If steal is high, the fix may be infrastructure-level (bigger instance / less noisy neighbors), not code.

I/O Wait: The Silent Killer

If %Cpu shows high wa (iowait), the machine is waiting on disk. This is NOT a “CPU problem”. Restarting apps won’t fix slow storage.

Quick signal:

  • High load average
  • Many processes in D state
  • wa is high

Readability Upgrade: htop

htop is often easier for production work because:

  • Tree view (parent/child)
  • Interactive sorting
  • Per-core CPU view
  • Kill/renice actions with less typing

Install:

sudo apt install htop
sudo dnf install htop

Threads vs Processes Confusion

Some applications use many threads. CPU usage can look confusing. In top you can enable thread view:

top -H

Production use case:

  • Java apps
  • Some Node native modules
  • Databases

When ps/top Are Not Enough: pidstat

If you need per-process CPU, memory, and I/O over time, use pidstat (from sysstat).

pidstat -u 1
pidstat -r 1
pidstat -d 1

This helps answer: is the process consistently heavy, or only spiking?

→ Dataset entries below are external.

Q: What does ML-r2SCAN+rVV10 with HSE06 band edges give for a Li(110) coating on Ta2O5(110) (B-type pentoxide type)?
A: The electron barrier is 0.51 eV.

Q: What does ML-HSE06 hybrid DFT give for the (100) face of Ba2Ge3O8 (P21) (from the bulk band edges)?
A: The ionization energy is 7.41 eV.

Q: What does ML-r2SCAN+rVV10, quasi-harmonic to first order give for Y5GaBi2 (Pnma)?
A: The mean linear thermal expansion at 300 K by r2SCAN is 11.4 10⁻⁶/K.

Q: What does ML-r2SCAN meta-GGA give for Ba3ZrO5 (Immm)?
A: The hole mass is 1.83 m_e.

Task: estimate the ML-r2SCAN meta-GGA result for a-Al2O3 covered by largely disordered IrRu (remark: a learned potential made the glass).
Answer: unrelaxed work of separation 1.58 J/m²

Q: What does ML-r2SCAN meta-GGA give for the (150) surface of TiNb2Mo (Immm)?
A: The surface energy is 2.51 J/m2.

Q: What does ML-r2SCAN meta-GGA give for the (101) face of Tm(SeO3)Cl (Pnma) (from the bulk band edges) (remark: 4f levels left out)?
A: The ionization energy is 8.10 eV.

Task: estimate the ML-DD-r2SCANH with spin-orbit coupling result for K2MgZrSe3O (Cm).
Answer: estimated band gap 2.88 eV

Task: estimate the ML-r2SCAN with HSE06 band edges result for an oxygen interstitial (O_i) in calcium tellurate (I-43m) (remark: further charges may be stable).
Answer: transition level above valence band (+1/0) 1.78 eV

Q: What does ML-r2SCAN meta-GGA give for the (001) face of ScMg2Pt (Cmcm)?
A: The work function is 3.36 eV.

Task: estimate the ML-r2SCAN meta-GGA result for LiUO2(TaO4) (Pna21).
Answer: estimated band gap 2.36 eV

Task: estimate the ML-HSE06 + SOC result for the interface of In0.75Ga0.25As0.25Sb0.75 with MgSeTe (25% Te), coherently strained to (001)-oriented Zn0.375Cd0.625Se (remark: this method failed a lab check).
Answer: hole barrier from the first layer into the second 1.98 eV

Common Production Mistakes

  • Confusing high load with high CPU (load can be I/O wait)
  • Chasing VIRT instead of RES
  • Ignoring steal time on VMs
  • Killing processes without checking why they are busy
  • Restarting apps when the real bottleneck is disk/network

Mental Model

Always classify the pain before acting:

  • CPU-bound: high user/system CPU, low iowait
  • I/O-bound: high iowait, D-state processes, high load
  • Memory pressure: low available memory, swap activity, OOM events
  • Infrastructure starvation: high steal, noisy neighbor signals

Once you classify correctly, your next tool choice becomes obvious.

Production Checklist

  • Use ps for snapshots, top/htop for trends
  • Interpret load together with CPU (especially iowait)
  • Track RES for real memory usage
  • Watch steal time on VMs
  • Use pidstat when you need time-series behavior